(Beginning of Page excerpt)

On the features side, there’s a standard if high-quality assortment of bells and whistles. An extended double-zip cocoons you in Hunting Coat. Five chest pockets (four front, one Napoleon) keep your totebag safe at home. Also, there’s a bicep pocket. You know, for hunting.

Hunting what? If I had to guess, it’s space pirate bounties.

While the Hunting Coat’s substance may steal the show, its blocky, near-future styling might literally steal your eyeballs. There’s a lot going on here Influence-wise: mil-surp pockets and riveting meets outdoors materials on the stance and pattern of a noir detective’s hooded mac. The taped-up zipper of the Napoleon pocket. The over-snapped front yanked forwards in time. Surrounding them both, the sheen of matted-out techwear. It’s Scanners-style sensory overload. But design-wise, they distill it well.

Love it or hate it, Goldwin took a big bite with this one. It’s all done tastefully (peep that minimal seam-taping on the inside), and I personally like the look. It’s just that… well, they may have overshot.

Without going turbo-weeb, wearing the Hunting Coat feels like anime cosplay.

Between the tech-armored front and dramatic sweeping profile, one gets the feeling it all came from that unique blend of fascination and caricature that defines series like Mobile Suit Gundam. This is the protagonist’s coat – what the cyborg detective wears as he surveys Neo-Tokyo, or shit, like just about anything in Advance Wars. It was meant to be a cinematic piece and you feel it in every step. Slogging through rain, you are the hero, with a big, idiosyncratic statement coat to prove it. That’s just not always what you’re looking for at 8am on a rainy Monday.

(End of Page excerpt)

## [Brief]
According to the page excerpt on the Goldwin Hunting Coat, how many chest pockets does the coat have, and how are they divided?

(Beginning of Given data)

0.1196], ["W", 0.4936, 0.3125, 0.0585], ["Se", 0.16, 0.9802, 0.9963], ["Se", 0.16, 0.9781, 0.1192], ["W", 0.6613, 0.6469, 0.0584], ["Se", 0.3248, 0.3105, 0.9983], ["Se", 0.3263, 0.3122, 0.1201], ["W", 0.8266, 0.9802, 0.0579], ["Se", 0.4938, 0.6479, 0.9981], ["Se", 0.4941, 0.6472, 0.1199], ["W", 0.6603, 0.1467, 0.0577], ["Se", 0.3271, 0.8129, 0.9961], ["Se", 0.3261, 0.8133, 0.1198], ["W", 0.8268, 0.4796, 0.0578], ["Se", 0.4937, 0.1469, 0.9962], ["Se", 0.4934, 0.1456, 0.1194], ["W", 0.9932, 0.8126, 0.0576], ["Se", 0.6592, 0.4795, 0.9966], ["Se", 0.6606, 0.4798, 0.1197], ["W", 0.9926, 0.313, 0.0579], ["Se", 0.66, 0.98, 0.9962], ["Se", 0.6609, 0.981, 0.1197], ["Hf", 0.3963, 0.4091, 0.5924], ["Si", 0.7398, 0.858, 0.4883], ["Hf", 0.6413, 0.6029, 0.3064], ["O", 0.316, 0.9617, 0.5461], ["Hf", 0.6563, 0.4864, 0.4183], ["Si", 0.6623, 0.0716, 0.3277], ["Si", 0.0307, 0.382, 0.5325], ["O", 0.0975, 0.9101, 0.2816], ["O", 0.1149, 0.849, 0.6055], ["O", 0.9649, 0.1681, 0.6679], ["O", 0.8603, 0.2629, 0.7603], ["O", 0.1382, 0.1129, 0.2205], ["Si", 0.8792, 0.805, 0.4001], ["Hf", 0.5248, 0.9232, 0.7294], ["Si", 0.5405, 0.7047, 0.7941], ["O", 0.5218, 0.8019, 0.3775], ["N", 0.5095, 0.6067, 0.7397], ["O", 0.3359, 0.7642, 0.7577], ["N", 0.1798, 0.7582, 0.4873], ["Si", 0.8767, 0.353, 0.4529], ["O", 0.5624, 0.3963, 0.4795], ["Hf", 0.5021, 0.2424, 0.3056], ["O", 0.788, 0.7899, 0.5297], ["O", 0.1082, 0.6726, 0.2707], ["N", 0.0631, 0.7043, 0.7123], ["O", 0.5272, 0.9446, 0.3008], ["O", 0.713, 0.915, 0.7204], ["N", 0.2941, 0.2664, 0.7329], ["O", 0.999, 0.8623, 0.7997], ["O", 0.561, 0.5858, 0.5689], ["O", 0.8971, 0.9473, 0.259], ["Hf", 0.5887, 0.94, 0.4348], ["Hf", 0.7862, 0.9772, 0.6532], ["N", 0.0326, 0.3505, 0.5953], ["N", 0.1502, 0.1722, 0.6116], ["Hf", 0.1046, 0.109, 0.695], ["O", 0.5727, 0.7587, 0.4798], ["O", 0.2625, 0.0233, 0.4565], ["N", 0.3553, 0.439, 0.5101], ["Si", 0.7794, 0.1238, 0.5341], ["Si", 0.7135, 0.7075, 0.5815], ["O", 0.3714, 0.236, 0.547], ["O", 0.0219, 0.4939, 0.4594], ["O", 0.0803, 0.1691, 0.413], ["N", 0.8251, 0.7833, 0.3395], ["Si", 0.2998, 0.9259, 0.485], ["Hf", 0.9458, 0.7527, 0.6647], ["O", 0.5692, 0.858, 0.7927], ["N", 0.8176, 0.684, 0.7273], ["N", 0.8588, 0.2939, 0.5124], ["O", 0.424, 0.4523, 0.9069], ["Hf", 0.8128, 0.3649, 0.3497], ["Hf", 0.9567, 0.72, 0.2972], ["O", 0.8118, 0.6659, 0.6095], ["N", 0.1911, 0.4206, 0.3732], ["O", 0.4405, 0.1131, 0.6267], ["N", 0.3437, 0.6528, 0.3128], ["O", 0.7871, 0.6211, 0.262], ["O", 0.6279, 0.0797, 0.3867], ["Hf", 0.3546, 0.4625, 0.7023], ["O",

(End of Given data)

## [Exercise answer]
Five chest pockets: four front and one Napoleon.